▶ [PROBLEM TO SOLVE]:
The result should be every line of the listing that holds the word "power".

▶ [DATA RECORDS]:

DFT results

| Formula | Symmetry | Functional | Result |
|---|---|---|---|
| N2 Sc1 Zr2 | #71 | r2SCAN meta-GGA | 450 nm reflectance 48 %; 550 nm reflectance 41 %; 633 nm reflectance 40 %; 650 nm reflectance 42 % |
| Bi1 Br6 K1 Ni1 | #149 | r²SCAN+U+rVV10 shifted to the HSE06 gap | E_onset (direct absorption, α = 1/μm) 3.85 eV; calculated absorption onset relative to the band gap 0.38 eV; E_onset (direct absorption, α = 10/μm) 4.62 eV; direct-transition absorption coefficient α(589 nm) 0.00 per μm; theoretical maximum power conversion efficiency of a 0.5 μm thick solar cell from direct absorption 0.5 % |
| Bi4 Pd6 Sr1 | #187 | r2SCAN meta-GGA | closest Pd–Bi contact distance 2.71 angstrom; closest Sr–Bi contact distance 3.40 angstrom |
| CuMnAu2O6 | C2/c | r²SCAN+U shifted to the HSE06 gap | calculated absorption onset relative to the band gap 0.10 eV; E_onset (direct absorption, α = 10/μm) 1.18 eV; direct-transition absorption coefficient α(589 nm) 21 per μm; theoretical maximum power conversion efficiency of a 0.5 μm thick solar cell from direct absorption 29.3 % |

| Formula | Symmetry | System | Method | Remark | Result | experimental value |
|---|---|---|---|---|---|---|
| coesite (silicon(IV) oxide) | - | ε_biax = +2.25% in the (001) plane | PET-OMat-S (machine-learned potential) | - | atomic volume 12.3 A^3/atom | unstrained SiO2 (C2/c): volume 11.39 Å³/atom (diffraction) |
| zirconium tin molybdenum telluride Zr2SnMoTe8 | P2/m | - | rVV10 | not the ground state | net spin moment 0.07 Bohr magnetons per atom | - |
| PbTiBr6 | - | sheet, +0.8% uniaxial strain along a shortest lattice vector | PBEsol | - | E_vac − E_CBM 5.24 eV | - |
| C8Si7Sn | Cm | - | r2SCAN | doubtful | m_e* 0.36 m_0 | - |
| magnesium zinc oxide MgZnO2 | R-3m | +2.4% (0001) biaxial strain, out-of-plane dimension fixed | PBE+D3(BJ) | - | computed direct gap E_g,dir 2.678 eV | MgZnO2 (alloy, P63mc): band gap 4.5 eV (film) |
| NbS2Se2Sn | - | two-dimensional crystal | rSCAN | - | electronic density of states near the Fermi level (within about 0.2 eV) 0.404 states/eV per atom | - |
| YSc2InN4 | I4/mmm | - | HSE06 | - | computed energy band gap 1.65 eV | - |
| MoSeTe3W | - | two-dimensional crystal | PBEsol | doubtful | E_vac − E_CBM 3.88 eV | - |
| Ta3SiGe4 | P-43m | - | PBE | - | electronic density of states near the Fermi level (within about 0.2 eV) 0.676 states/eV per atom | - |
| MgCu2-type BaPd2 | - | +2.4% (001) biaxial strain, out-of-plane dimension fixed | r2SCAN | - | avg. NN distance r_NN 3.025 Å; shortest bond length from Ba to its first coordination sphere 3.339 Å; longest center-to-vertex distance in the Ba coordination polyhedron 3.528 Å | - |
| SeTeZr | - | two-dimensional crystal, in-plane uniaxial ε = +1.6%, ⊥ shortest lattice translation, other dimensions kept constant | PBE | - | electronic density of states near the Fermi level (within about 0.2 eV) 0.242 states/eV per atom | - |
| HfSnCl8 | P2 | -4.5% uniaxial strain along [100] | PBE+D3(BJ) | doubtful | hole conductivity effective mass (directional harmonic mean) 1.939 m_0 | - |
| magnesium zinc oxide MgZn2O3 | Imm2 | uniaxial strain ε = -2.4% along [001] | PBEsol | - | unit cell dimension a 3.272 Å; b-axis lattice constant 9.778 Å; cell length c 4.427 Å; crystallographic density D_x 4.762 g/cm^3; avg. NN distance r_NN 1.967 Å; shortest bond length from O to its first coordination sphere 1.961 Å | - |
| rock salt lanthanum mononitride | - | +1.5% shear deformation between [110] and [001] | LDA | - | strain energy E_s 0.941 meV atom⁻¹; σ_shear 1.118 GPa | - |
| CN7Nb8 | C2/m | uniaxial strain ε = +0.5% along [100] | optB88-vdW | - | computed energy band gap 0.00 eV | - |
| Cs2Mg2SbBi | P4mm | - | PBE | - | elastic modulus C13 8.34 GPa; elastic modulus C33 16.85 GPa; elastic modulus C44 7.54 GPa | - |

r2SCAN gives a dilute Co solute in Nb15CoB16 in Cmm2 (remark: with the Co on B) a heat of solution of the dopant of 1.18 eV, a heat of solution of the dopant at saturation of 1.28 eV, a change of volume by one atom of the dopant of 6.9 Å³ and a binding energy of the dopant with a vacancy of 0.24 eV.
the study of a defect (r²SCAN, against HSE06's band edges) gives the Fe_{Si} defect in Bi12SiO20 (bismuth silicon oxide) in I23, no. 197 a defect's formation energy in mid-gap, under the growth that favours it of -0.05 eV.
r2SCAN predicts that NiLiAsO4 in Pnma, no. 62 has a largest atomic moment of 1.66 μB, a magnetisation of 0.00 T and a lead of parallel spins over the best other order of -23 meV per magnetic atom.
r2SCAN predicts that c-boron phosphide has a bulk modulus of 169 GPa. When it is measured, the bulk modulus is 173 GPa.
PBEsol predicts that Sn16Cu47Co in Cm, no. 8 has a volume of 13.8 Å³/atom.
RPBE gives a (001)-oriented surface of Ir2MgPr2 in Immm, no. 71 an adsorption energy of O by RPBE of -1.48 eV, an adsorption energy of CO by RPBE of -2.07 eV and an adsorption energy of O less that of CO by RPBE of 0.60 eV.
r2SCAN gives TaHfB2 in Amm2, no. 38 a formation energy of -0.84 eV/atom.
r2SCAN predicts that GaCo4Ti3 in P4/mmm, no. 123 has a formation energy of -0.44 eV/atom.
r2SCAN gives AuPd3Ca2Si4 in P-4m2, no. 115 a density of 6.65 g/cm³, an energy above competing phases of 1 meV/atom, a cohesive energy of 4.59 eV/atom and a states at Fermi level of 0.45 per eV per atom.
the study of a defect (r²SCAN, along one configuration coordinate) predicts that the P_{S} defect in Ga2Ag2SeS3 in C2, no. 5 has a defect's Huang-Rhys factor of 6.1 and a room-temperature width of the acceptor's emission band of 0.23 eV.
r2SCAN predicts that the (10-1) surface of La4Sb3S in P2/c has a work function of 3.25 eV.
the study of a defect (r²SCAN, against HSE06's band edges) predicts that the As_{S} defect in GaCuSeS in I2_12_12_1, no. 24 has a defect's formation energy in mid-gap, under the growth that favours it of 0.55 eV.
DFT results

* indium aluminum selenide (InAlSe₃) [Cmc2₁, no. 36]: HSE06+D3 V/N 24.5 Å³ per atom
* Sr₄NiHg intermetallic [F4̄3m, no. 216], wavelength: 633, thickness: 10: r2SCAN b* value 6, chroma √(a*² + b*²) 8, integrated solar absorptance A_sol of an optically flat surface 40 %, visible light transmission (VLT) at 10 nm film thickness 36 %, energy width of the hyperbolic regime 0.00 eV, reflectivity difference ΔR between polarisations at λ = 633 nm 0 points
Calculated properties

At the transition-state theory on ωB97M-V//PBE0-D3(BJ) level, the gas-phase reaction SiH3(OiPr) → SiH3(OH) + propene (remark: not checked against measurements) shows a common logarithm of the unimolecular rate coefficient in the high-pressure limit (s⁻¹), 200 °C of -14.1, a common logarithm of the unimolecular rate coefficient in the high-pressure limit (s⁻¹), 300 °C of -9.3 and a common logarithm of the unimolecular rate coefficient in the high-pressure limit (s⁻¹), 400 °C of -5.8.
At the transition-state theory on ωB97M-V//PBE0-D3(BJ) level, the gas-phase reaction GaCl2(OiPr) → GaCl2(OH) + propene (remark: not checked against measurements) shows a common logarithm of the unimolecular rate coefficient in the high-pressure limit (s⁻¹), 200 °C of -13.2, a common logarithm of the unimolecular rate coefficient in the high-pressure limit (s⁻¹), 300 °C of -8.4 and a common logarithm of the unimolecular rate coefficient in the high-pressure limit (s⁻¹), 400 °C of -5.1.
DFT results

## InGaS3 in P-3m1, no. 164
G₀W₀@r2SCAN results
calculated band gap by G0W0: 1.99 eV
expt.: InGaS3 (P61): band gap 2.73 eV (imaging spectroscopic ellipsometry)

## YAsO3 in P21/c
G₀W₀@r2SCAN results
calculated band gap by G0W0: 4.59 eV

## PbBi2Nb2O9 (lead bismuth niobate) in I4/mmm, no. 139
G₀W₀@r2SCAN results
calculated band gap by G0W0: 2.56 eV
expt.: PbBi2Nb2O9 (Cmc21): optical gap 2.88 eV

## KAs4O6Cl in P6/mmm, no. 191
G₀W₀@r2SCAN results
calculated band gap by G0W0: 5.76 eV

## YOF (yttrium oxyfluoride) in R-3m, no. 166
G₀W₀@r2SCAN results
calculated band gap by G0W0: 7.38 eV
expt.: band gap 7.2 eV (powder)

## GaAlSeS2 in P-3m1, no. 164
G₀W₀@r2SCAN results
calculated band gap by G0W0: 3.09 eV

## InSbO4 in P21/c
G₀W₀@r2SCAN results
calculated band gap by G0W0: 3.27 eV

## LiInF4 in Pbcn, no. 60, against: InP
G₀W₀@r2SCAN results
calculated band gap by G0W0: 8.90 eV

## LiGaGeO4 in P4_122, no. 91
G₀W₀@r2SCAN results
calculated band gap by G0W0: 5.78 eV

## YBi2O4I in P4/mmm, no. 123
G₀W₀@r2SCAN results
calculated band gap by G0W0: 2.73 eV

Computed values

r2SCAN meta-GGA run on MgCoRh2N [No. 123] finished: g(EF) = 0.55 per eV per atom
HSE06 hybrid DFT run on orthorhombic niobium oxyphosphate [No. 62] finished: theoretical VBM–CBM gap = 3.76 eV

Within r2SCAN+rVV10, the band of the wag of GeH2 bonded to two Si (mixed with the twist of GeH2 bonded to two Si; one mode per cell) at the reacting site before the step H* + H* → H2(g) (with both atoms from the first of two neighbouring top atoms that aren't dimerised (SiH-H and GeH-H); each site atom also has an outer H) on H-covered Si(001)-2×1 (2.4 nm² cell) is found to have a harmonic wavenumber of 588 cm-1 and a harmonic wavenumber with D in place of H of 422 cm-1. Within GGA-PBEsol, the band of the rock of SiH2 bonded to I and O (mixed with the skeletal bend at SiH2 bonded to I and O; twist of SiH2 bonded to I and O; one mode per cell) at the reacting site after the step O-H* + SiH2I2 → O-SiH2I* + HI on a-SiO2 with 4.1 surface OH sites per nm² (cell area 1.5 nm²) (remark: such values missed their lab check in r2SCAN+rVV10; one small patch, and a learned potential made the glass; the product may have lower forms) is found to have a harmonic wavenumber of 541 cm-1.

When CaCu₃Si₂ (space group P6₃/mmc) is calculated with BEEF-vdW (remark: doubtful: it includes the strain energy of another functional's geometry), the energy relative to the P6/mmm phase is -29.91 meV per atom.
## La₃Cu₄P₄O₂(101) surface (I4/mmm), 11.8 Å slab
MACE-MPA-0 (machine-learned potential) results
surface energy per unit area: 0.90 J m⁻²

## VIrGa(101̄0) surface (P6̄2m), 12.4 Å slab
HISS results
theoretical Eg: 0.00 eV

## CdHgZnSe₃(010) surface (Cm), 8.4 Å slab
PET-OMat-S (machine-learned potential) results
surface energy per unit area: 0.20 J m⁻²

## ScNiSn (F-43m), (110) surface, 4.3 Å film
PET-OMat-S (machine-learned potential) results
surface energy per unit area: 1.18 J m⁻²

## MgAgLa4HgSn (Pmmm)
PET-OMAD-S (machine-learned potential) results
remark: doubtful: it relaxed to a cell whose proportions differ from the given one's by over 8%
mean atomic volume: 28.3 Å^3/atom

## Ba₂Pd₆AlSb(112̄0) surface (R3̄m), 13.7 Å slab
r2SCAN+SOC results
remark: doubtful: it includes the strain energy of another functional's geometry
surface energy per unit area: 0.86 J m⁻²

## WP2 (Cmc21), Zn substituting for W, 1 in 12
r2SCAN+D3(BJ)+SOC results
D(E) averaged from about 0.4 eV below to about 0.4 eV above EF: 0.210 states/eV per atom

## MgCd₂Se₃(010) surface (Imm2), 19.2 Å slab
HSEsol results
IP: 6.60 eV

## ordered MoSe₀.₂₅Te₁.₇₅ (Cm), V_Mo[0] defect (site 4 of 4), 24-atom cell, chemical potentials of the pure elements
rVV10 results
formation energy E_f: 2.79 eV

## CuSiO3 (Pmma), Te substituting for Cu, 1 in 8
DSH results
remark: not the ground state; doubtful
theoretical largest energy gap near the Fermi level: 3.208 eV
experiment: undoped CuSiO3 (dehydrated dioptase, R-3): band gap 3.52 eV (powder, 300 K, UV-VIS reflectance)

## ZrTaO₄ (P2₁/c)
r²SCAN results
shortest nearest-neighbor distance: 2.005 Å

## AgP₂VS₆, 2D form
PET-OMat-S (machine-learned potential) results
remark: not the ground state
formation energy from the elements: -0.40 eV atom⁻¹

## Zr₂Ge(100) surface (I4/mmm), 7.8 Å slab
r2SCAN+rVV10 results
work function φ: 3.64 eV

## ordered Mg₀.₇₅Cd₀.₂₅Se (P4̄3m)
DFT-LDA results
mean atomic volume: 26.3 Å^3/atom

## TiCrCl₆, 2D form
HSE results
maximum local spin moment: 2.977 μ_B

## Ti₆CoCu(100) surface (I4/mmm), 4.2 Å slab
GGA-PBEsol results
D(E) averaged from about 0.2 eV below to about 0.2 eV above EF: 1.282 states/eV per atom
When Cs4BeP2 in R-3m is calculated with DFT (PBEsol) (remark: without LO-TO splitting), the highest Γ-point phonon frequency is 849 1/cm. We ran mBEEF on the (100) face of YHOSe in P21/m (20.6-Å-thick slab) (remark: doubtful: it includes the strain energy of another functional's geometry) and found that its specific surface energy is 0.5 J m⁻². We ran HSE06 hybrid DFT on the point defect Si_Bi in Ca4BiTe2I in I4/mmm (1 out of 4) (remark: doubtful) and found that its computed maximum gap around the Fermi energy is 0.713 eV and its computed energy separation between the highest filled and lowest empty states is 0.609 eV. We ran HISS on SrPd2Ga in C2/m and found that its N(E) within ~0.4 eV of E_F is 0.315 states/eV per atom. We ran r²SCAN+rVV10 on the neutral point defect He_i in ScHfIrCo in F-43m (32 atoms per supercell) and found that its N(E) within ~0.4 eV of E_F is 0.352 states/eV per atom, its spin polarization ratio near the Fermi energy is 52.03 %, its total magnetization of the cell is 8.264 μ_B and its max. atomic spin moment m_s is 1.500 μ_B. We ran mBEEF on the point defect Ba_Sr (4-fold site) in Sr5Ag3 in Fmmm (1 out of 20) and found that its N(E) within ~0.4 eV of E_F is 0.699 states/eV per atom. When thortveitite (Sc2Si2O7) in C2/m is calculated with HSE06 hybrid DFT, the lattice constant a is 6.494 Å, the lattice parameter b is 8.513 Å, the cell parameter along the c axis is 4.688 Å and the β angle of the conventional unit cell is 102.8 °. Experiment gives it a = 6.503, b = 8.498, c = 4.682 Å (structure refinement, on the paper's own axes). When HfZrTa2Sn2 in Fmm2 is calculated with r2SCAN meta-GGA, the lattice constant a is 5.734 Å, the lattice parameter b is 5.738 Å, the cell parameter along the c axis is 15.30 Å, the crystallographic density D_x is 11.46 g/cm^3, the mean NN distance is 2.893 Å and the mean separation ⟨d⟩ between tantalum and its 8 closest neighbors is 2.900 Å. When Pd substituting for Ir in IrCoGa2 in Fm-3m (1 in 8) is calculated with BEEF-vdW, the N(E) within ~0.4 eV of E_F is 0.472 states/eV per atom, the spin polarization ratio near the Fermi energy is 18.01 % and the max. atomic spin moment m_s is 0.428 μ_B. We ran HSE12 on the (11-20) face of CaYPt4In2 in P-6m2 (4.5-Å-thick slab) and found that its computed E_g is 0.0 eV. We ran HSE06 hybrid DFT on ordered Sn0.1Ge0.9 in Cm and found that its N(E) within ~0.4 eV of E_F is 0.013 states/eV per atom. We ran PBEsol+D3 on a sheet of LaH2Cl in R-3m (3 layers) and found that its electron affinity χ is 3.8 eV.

▶ [SOLUTION]:
| Bi1 Br6 K1 Ni1 | #149 | r²SCAN+U+rVV10 shifted to the HSE06 gap | E_onset (direct absorption, α = 1/μm) 3.85 eV; calculated absorption onset relative to the band gap 0.38 eV; E_onset (direct absorption, α = 10/μm) 4.62 eV; direct-transition absorption coefficient α(589 nm) 0.00 per μm; theoretical maximum power conversion efficiency of a 0.5 μm thick solar cell from direct absorption 0.5 % |
| CuMnAu2O6 | C2/c | r²SCAN+U shifted to the HSE06 gap | calculated absorption onset relative to the band gap 0.10 eV; E_onset (direct absorption, α = 10/μm) 1.18 eV; direct-transition absorption coefficient α(589 nm) 21 per μm; theoretical maximum power conversion efficiency of a 0.5 μm thick solar cell from direct absorption 29.3 % |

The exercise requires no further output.